Reputation: 13135
I wish to be able to read an srt file with python3.
These files can be found here: http://www.opensubtitles.org/
With info here: http://en.wikipedia.org/wiki/SubRip
Subrip supports any encoding: ascii or unicode, for example.
If I understand correctly then I need to specify which decoder to use when I use pythons read function. So am I right in saying that I need to know how the file is encoded in order to make this judgement? If so how do I establish that for each file if I have a hundred such files with different sources and language support?

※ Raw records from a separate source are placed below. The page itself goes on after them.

Computed values

PBEsol predicts that ErCoAgB2 (space group I-4m2) has a ρ_calc of 9.736 g/cm^3, an average nearest-neighbor distance ⟨d_NN⟩ of 2.169 Å, a cell length a of 3.656 Å, a unit cell dimension c of 9.076 Å and an avg. NN distance at the Ag site (4 neighbors) of 2.295 Å.

PBEsol predicts that Rb6MnO4 (space group P6_3mc, No. 186) (remark: not the ground state) has a ρ_calc of 4.423 g/cm^3, an average nearest-neighbor distance ⟨d_NN⟩ of 2.415 Å, a cell length a of 8.970 Å, a unit cell dimension c of 6.808 Å and an avg. NN distance at the Rb site (3 neighbors) of 2.869 Å.

PBE predicts that KLaHf2O6 (space group Amm2) (started as Cm) has a ρ_calc of 7.430 g/cm^3, an average nearest-neighbor distance ⟨d_NN⟩ of 2.192 Å, a cell length a of 8.299 Å, a b-axis length of 5.811 Å, a unit cell dimension c of 5.848 Å and a minimum distance from Hf to any other atom of 2.049 Å.

PBE predicts that Heusler LiNi2Sn (-1% biaxial strain in the (110) plane) has a ρ_calc of 7.526 g/cm^3, an average nearest-neighbor distance ⟨d_NN⟩ of 2.572 Å, a minimum first-shell coordination distance d_min of Ni of 2.568 Å, a distance from Ni to its farthest first-shell neighbor of 2.617 Å and a (110) out-of-plane strain of 0.841 %.

LDA predicts that PbFe2SnO6 (space group P4/mmm, No. 123) has a ρ_calc of 8.485 g/cm^3, an average nearest-neighbor distance ⟨d_NN⟩ of 2.013 Å, a cell length a of 3.745 Å, a unit cell dimension c of 7.445 Å and an avg. NN distance at the Fe site (6 neighbors) of 1.871 Å.

PBE predicts that ZrIrSi2 (space group Pmn2_1, No. 31) has a ρ_calc of 9.008 g/cm^3, an average nearest-neighbor distance ⟨d_NN⟩ of 2.554 Å, a cell length a of 4.030 Å, a b-axis length of 5.837 Å, a unit cell dimension c of 5.322 Å and an avg. NN distance at the Zr site (15 neighbors) of 3.086 Å.

PBEsol gives Ni4GeSi3 (space group R3, No. 146) a ρ_calc of 7.045 g/cm^3, an average nearest-neighbor distance ⟨d_NN⟩ of 2.361 Å, a cell length a of 6.363 Å, a unit cell dimension c of 7.899 Å and an avg. NN distance at the Ni site (13 neighbors) of 2.588 Å.

PBEsol gives BaSrZrPbO6 (space group F-43m, No. 216) a ρ_calc of 6.937 g/cm^3, an average nearest-neighbor distance ⟨d_NN⟩ of 2.251 Å, a cell length a of 8.401 Å and an avg. NN distance at the Pb site (6 neighbors) of 2.139 Å.

PBE+D3(BJ) predicts that WSe3 (space group P6/mmm, No. 191) has a ρ_calc of 5.464 g/cm^3, an average nearest-neighbor distance ⟨d_NN⟩ of 2.459 Å, a cell length a of 9.514 Å, a unit cell dimension c of 4.893 Å and a minimum distance from W to any other atom of 2.447 Å.

PBEsol gives Mn2SeTe (space group R3m, No. 160) (spins alternating (10-10) planes) a ρ_calc of 5.178 g/cm^3 and an average nearest-neighbor distance ⟨d_NN⟩ of 2.499 Å.

PBE gives Al4B3P7 (space group Cm, No. 8) a ρ_calc of 2.563 g/cm^3, an average nearest-neighbor distance ⟨d_NN⟩ of 2.115 Å, a cell length a of 15.92 Å, a b-axis length of 3.553 Å, a unit cell dimension c of 8.857 Å and a β (conventional cell) of 112.5 deg.

r2SCAN predicts that SrCaSn2O6 (space group Pmma, No. 51) (Pmma order with 33% unlike pairs) has a ρ_calc of 5.898 g/cm^3, an average nearest-neighbor distance ⟨d_NN⟩ of 2.127 Å, a cell length a of 5.689 Å, a b-axis length of 7.999 Å and a unit cell dimension c of 5.705 Å.

rev-vdW-DF2 gives WMo3Se8 (space group P-6m2, No. 187) a ρ_calc of 7.440 g/cm^3, an average nearest-neighbor distance ⟨d_NN⟩ of 2.541 Å, a cell length a of 3.303 Å, a unit cell dimension c of 26.07 Å and an avg. NN distance at the Se site (3 neighbors) of 2.541 Å.

PBEsol predicts that antifluorite Be2C (+0.8% biaxial strain in the (110) plane) has a ρ_calc of 2.447 g/cm^3, an average nearest-neighbor distance ⟨d_NN⟩ of 1.871 Å, a minimum first-shell coordination distance d_min of Be of 1.871 Å, a distance from Be to its farthest first-shell neighbor of 1.884 Å and a (110) out-of-plane strain of -0.166 %. In the lab, unstrained Be2C (Fm-3m) shows a density of 2.4 g/cm³.

PBE gives SnC (space group P3m1, No. 156) a ρ_calc of 6.601 g/cm^3, an average nearest-neighbor distance ⟨d_NN⟩ of 2.201 Å, a cell length a of 3.595 Å, a unit cell dimension c of 14.69 Å and an avg. NN distance at the Sn site (4 neighbors) of 2.202 Å.

PBE gives Ca2ZrSnO6 (space group I4/m, No. 87) a ρ_calc of 4.855 g/cm^3, an average nearest-neighbor distance ⟨d_NN⟩ of 2.150 Å, a cell length a of 5.675 Å, a unit cell dimension c of 8.200 Å and an avg. NN distance at the Sn site (6 neighbors) of 2.068 Å.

Ultimately I would prefer if I could convert the files so that they are all in utf-8 encoding to start with. But some of these files might be some obscure encoding for all I know.
Please help,
Barry
Upvotes: 3
Views: 4476
Reputation: 323
There's also a decent library for handling SRT files:
https://pypi.python.org/pypi/pysrt
You can specify the encoding when opening and writing SRT files.
Upvotes: 1
Reputation: 181815
You could use the charade
package (formerly chardet
) to detect the encoding.
Upvotes: 2
Reputation: 5391
You can check for the byte order mark at the start of each .srt
file to test for encoding. However, this probably won't work for all files, as it is not a required attribute, and only specified in UTF
files anyways. A check can be performed by
testStr = b'\xff\xfeOtherdata'
if testStr[0:2] == b'\xff\xfe':
print('UTF-16 Little Endian')
elif testStr[0:2] == b'\xfe\xff':
print('UTF-16 Big Endian')
#...
What you probably want to do is simply open your file, then decode whatever you pull out of the file into unicode, deal with the unicode representation until you are ready to print, and then encode it back again. See this talk for some more information, and code samples that might be relevant.
Upvotes: 1